» **Instructions for the task**: Going through the data below, please show each line containing the string "replacing".

» **Data to process**:
CrHg3 (I4/mmm)

CrHg3 was modelled from CrAu3 (I4/mmm) by replacing Au by Hg.

How was it computed?
Structure relaxed by PBEsol in the program VASP. Relaxed separately: the hybrid HSE06 (our DFT code).

Computing times, on virtual CPUs of a shared AMD EPYC server
Method | k-points | One run
PBEsol (VASP) | 9×9×5 | not given
mBEEF (VASP) | 9×9×5 | not given
r2SCAN (our DFT code) | 9×9×5 | 47 s on 1 CPU
HSE06 (our DFT code) | 7×7×4 | 34 s on 12 CPUs
PBEsol+DMFT (w2dynamics) | 12×12×12 | not given
One run is the wall time to compute the 8-atom cell from scratch, at fixed geometry with those k-points, plus any analysis of its bands, orbitals and charges, which differs between methods. DMFT's k-points and times are for primitive cells, which can have fewer atoms, and one run covers its bands and all the iterations of its loop.

A machine-learned potential finds that this structure, once disturbed, distorts and gains at least 19 meV per atom. The anisotropy is the energy with the spins across an axis, as a mean over such directions, less that with them along it. Here that axis is the magnetic structure's main axis of symmetry. It is the spin-orbit part alone, with no dipolar or shape energy, for a perfectly ordered crystal at 0 K, from the magnetic force theorem on a finer k-mesh than the one listed (in the first method, 15×15×7). In tests on 17 metals, PBEsol gave the measured sign for 16, but came within a factor of two for only 10. HSE06 tends to make a metal's bands too wide and its moments too large, so a GGA is often nearer to measurement. Bulk CrHg3 was computed with one antiparallel order, which can lower its symmetry. At its relaxed geometry under PBEsol, the parallel order ends about 90 meV per magnetic atom lower, so the moment, gap and stability given are not the ground state's.

Where are the atoms?
{"space_group": "I4/mmm (No. 139)", "abc_angstrom": [4.252, 4.252, 8.912], "angles": [90, 90, 90], "sites": [["Cr", "2a", 0, 0, 0], ["Hg", "2b", 0, 0, 0.5], ["Hg", "4d", 0, 0.5, 0.25]]}

What does the calculation predict?
Property | PBEsol | HSE06
Formation energy (eV/atom) | 0.323 | 0.077
Volume per atom (Å³) | 20.15 | 21.64
Magnetocrystalline anisotropy (positive for an easy axis), in meV/atom | −0.069 | n/a
Magnetocrystalline anisotropy per volume (positive for an easy axis), in MJ/m³ | −0.55 | n/a

It has no band gap in PBEsol, and the states at the Fermi level are mainly Cr d and Hg p. It has none in HSE06 either. r2SCAN in our DFT code disagrees on the magnetocrystalline anisotropy (positive for an easy axis), giving −0.131 meV/atom. Dynamical mean-field theory (PBEsol+DMFT in w2dynamics; U = 4.5 eV and J = 0.7 eV on Cr d) describes the paramagnet at 600 K. Such results depend on U and J. The paramagnet is a bad metal, in which d electrons of Cr scatter too strongly to form quasiparticles, so it has no mass enhancement. It has unscreened d moments of up to 4.4 μB.

What is known of its stability?
At 0 K, PBEsol in our DFT code finds no imaginary vibration at the zone centre, though the machine-learned potential PET-OMat-S finds almost no stiffness against one strain. In PBEsol it is unstable against its elements.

Computed properties of CsLiMgTe2 (C2/m)

CsLiMgTe2 was built from CsLiMgS2 (C2/m) by replacing S by Te.

We optimised the atoms and lattice with plane-wave HSE06 in our DFT code, keeping the symmetry. For comparison we relaxed it with r2SCAN (our DFT code) and the machine-learned potential MACE-MPA-0.

Computing times, on virtual CPUs of a shared Intel Xeon server
Method | k-points | One run
HSE06 (our DFT code) | 5×5×5 | 74 s on 8 CPUs
r2SCAN (our DFT code) | 7×7×7 | 3.1 min on 2 CPUs
mTASK (VASP) | 7×7×7 | not given
r2SCAN+rVV10 (our DFT code) | 7×7×7 | 2.3 min on 2 CPUs
MACE-MPA-0 | n/a | under 1 s on 1 CPU
One run is the wall time to compute the 10-atom cell from scratch, at fixed geometry with those k-points, plus any analysis of its bands, orbitals and charges, which differs between methods. Semilocal runs correct the energies, forces and stresses of HSE06 (our DFT code) for a coarse k-mesh, and a single run's time leaves them out.

Spin-orbit coupling is left out of the properties listed below, though the crystal holds Te. The HSE06 k-mesh is coarse, which can put its gap about 0.05 eV off.

The crystal is monoclinic (C2/m). Its primitive cell in POSCAR format:
CsLiMgTe2
1.0
0 -4.6543 0
-7.5133 2.3271 0.0605
-1.673 2.3271 -10.0214
Li Mg Te Cs
2 2 4 2
Direct
0.6512 0.8663 0.4361
0.3488 0.1337 0.5639
0.9715 0.6127 0.3303
0.0285 0.3873 0.6697
0.8359 0.2435 0.4283
0.1641 0.7565 0.5717
0.5375 0.263 0.812
0.4625 0.737 0.188
0.8319 0.7981 0.8658
0.1681 0.2019 0.1342

At 0 K, HSE06 finds no imaginary vibration at the zone centre.

Property | HSE06 | r2SCAN | MACE-MPA-0
Band gap (eV) | 3.11 | 2.88 | n/a
Formation energy (eV/atom) | −1.200 | −1.252 | −1.082
Volume per atom (Å³) | 35.09 | 35.16 | 35.82
Bulk modulus (GPa) | n/a | n/a | 19
Harmonic-mean electron mass (m_e) | n/a | 0.286 | n/a
Shear modulus (GPa) | n/a | n/a | 11

In HSE06 the gap is direct. mTASK in the program VASP disagrees on the band gap, giving 4.72 eV. The hybrid DD-r2SCANH in our DFT code has no result, as it needs a permittivity, and no sound one was reached.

Computed properties of CrTaTe4 (P-6m2)

CrTaTe4 was modelled from CrTaSe4 (P-6m2; itself made from MoSe2 by substitution) by replacing Se by Te.

Structure relaxed by rev-vdW-DF2 in the program VASP. Also run on that structure: r2SCAN (GPAW) and LDA (Quantum ESPRESSO).

Computing times, on virtual CPUs of a shared server
Method | k-points | One run
rev-vdW-DF2 (VASP) | 11×11×3 | not given
LDA (Quantum ESPRESSO) | 11×11×3 | 9.5 min on 2 CPUs
r2SCAN (GPAW) | 11×11×3 | not given
One run is the wall time to compute the 6-atom cell from scratch, at fixed geometry with those k-points, plus any analysis of its bands, orbitals and charges, which differs between methods.

The density of states is a broadened average over interpolated bands, and can be 20% or more from the value at the Fermi level itself. The spins were started parallel, and another order may lie lower.

The crystal is hexagonal (P-6m2). Its primitive cell in POSCAR format:
CrTaTe4
1.0
3.667 0 0
-1.8335 3.1757 0
0 0 13.5009
Cr Te Ta
1 4 1
Direct
0.6667 0.3333 0.5
0.3333 0.6667 0.6236
0.6667 0.3333 0.136
0.3333 0.6667 0.3764
0.6667 0.3333 0.864
0.3333 0.6667 0

Property | Method and value
Formation energy (eV/atom) | rev-vdW-DF2 gives −0.173
Spin moment per atom (μB) | rev-vdW-DF2 gives 0.34, r2SCAN gives 0.35, LDA gives 0.00
Volume per atom (Å³) | rev-vdW-DF2 gives 26.20
Density of states at E_F (states/eV per atom) | rev-vdW-DF2 gives 0.80, r2SCAN gives 0.73, LDA gives 0.66

It has no band gap in rev-vdW-DF2, and the states at the Fermi level are mainly Ta d, Cr d and Te p.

Cu5Pt3 (P4/mmm)

Cu5Pt3 was built from Fe5Co3 (P4/mmm) by replacing Co by Pt, then replacing Fe by Cu.

PBEsol: plane-wave DFT (VASP), gave the structure
SevenNet-l3i5: machine-learned potential, relaxed for itself
r2SCAN: meta-GGA DFT (VASP), at the PBEsol geometry
BEEF-vdW: plane-wave DFT (VASP), at the PBEsol geometry

Computing times, on virtual CPUs of a shared Intel Xeon server
Method | k-points | One run
PBEsol (VASP) | 7×7×10 | 92 s on 2 CPUs
BEEF-vdW (VASP) | 7×7×10 | 3.6 min on 1 CPU
r2SCAN (VASP) | 7×7×10 | 3.1 min on 4 CPUs
SevenNet-l3i5 | n/a | under 1 s on 1 CPU
One run is the wall time to compute the 8-atom cell from scratch, at fixed geometry with those k-points, plus any analysis of its bands, orbitals and charges, which differs between methods.

BEEF-vdW is a GGA with nonlocal correlation for dispersion forces, fitted with surface chemistry in mind. The density of states is a broadened average over interpolated bands, and can be 20% or more from the value at the Fermi level itself.

The crystal is tetragonal (P4/mmm). Its primitive cell in POSCAR format:
Cu5Pt3
1.0
5.3723 0 0
0 5.3723 0
0 0 3.5607
Cu Pt
5 3
Direct
0 0 0
0.2442 0.2442 0.5
0.7558 0.7558 0.5
0.7558 0.2442 0.5
0.2442 0.7558 0.5
0.5 0.5 0
0 0.5 0
0.5 0 0

Property | Method and value
Formation energy (eV/atom) | PBEsol gives −0.118, SevenNet-l3i5 gives −0.151
Volume per atom (Å³) | PBEsol gives 12.85, SevenNet-l3i5 gives 13.43
Bulk modulus (GPa) | SevenNet-l3i5 gives 172
Density of states at E_F (states/eV per atom) | PBEsol gives 0.61, r2SCAN gives 0.53, BEEF-vdW gives 0.53

It has no band gap in PBEsol, and the states at the Fermi level are mainly Pt d and Cu d.

At 0 K, SevenNet-l3i5 finds no imaginary vibration in a supercell of 64 atoms.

Ga7AsSb6 (I-4m2)

Ga7AsSb6 was modelled from In7AsSb6 (I-4m2; itself made from InSb by substitution) by replacing In by Ga.

Method
The geometry is from r2SCAN (our DFT code, 500 eV cutoff) under symmetry constraints. Single-point runs followed with the hybrid HISS+SOC (our DFT code). Values from the hybrid HSE06 (our DFT code) and PBEsol (our DFT code) follow a separate relaxation.

Computing times, on virtual CPUs of a shared AMD EPYC server
Method | k-points | One run
r2SCAN (our DFT code) | 6×6×6 | 3.1 min on 1 CPU
r2SCAN (VASP) | 6×6×6 | not given
PBEsol (our DFT code) | 6×6×6 | 1.7 min on 1 CPU
r2SCAN+SOC (our DFT code) | 6×6×6 | 2.5 min on 4 CPUs
TASK (VASP) | 6×6×6 | not given
HISS+SOC (our DFT code) | 3×3×3 | 2.8 min on 12 CPUs
HSE06 (our DFT code) | 4×4×4 | 86 s on 6 CPUs
One run is the wall time to compute the 14-atom cell from scratch, at fixed geometry with those k-points, plus any analysis of its bands, orbitals and charges, which differs between methods. Semilocal runs correct the energies, forces and stresses of HSE06 (our DFT code) for a coarse k-mesh, and a single run's time leaves them out.

HISS is a doubly range-separated hybrid on PBE, with exact exchange only at middle range. The HSE06 k-mesh is coarse, which can put its gap about 0.1 eV off.

Structure
The crystal is tetragonal, I-4m2 (No. 119), with a = 4.298 Å, c = 42.343 Å. Its sites are As 2c (0, 1/2, 1/4); Ga 2a (0, 0, 0), 4e (0, 0, 0.4271), 4e (0, 0, 0.1457), 4e (0, 0, 0.2816); Sb 4f (0, 1/2, 0.1093), 4f (1/2, 0, 0.1820), 4f (1/2, 0, 0.0364).

Properties
Property | Method and value
Band gap (eV) | r2SCAN gives 0.35, HSE06 gives 0.68, PBEsol gives 0.00, HISS+SOC gives 0.78
Formation energy (eV/atom) | r2SCAN gives −0.248, HSE06 gives −0.267, PBEsol gives −0.133
Volume per atom (Å³) | r2SCAN gives 27.93, HSE06 gives 28.03, PBEsol gives 27.67
Harmonic-mean electron mass (m_e) | r2SCAN gives 0.023, HSE06 gives 0.037
Harmonic-mean hole mass (m_e) | r2SCAN gives 0.06, HSE06 gives 0.08

In r2SCAN the gap is direct; the valence edge is mainly Sb p; the conduction edge is mainly Ga s and Sb s.

Stability
At 0 K, the machine-learned potential PET-OMAD-S finds no imaginary vibration in a supercell of 56 atoms.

» **Result of the task**:
CrHg3 was modelled from CrAu3 (I4/mmm) by replacing Au by Hg.
CsLiMgTe2 was built from CsLiMgS2 (C2/m) by replacing S by Te.
CrTaTe4 was modelled from CrTaSe4 (P-6m2; itself made from MoSe2 by substitution) by replacing Se by Te.
Cu5Pt3 was built from Fe5Co3 (P4/mmm) by replacing Co by Pt, then replacing Fe by Cu.
Ga7AsSb6 was modelled from In7AsSb6 (I-4m2; itself made from InSb by substitution) by replacing In by Ga.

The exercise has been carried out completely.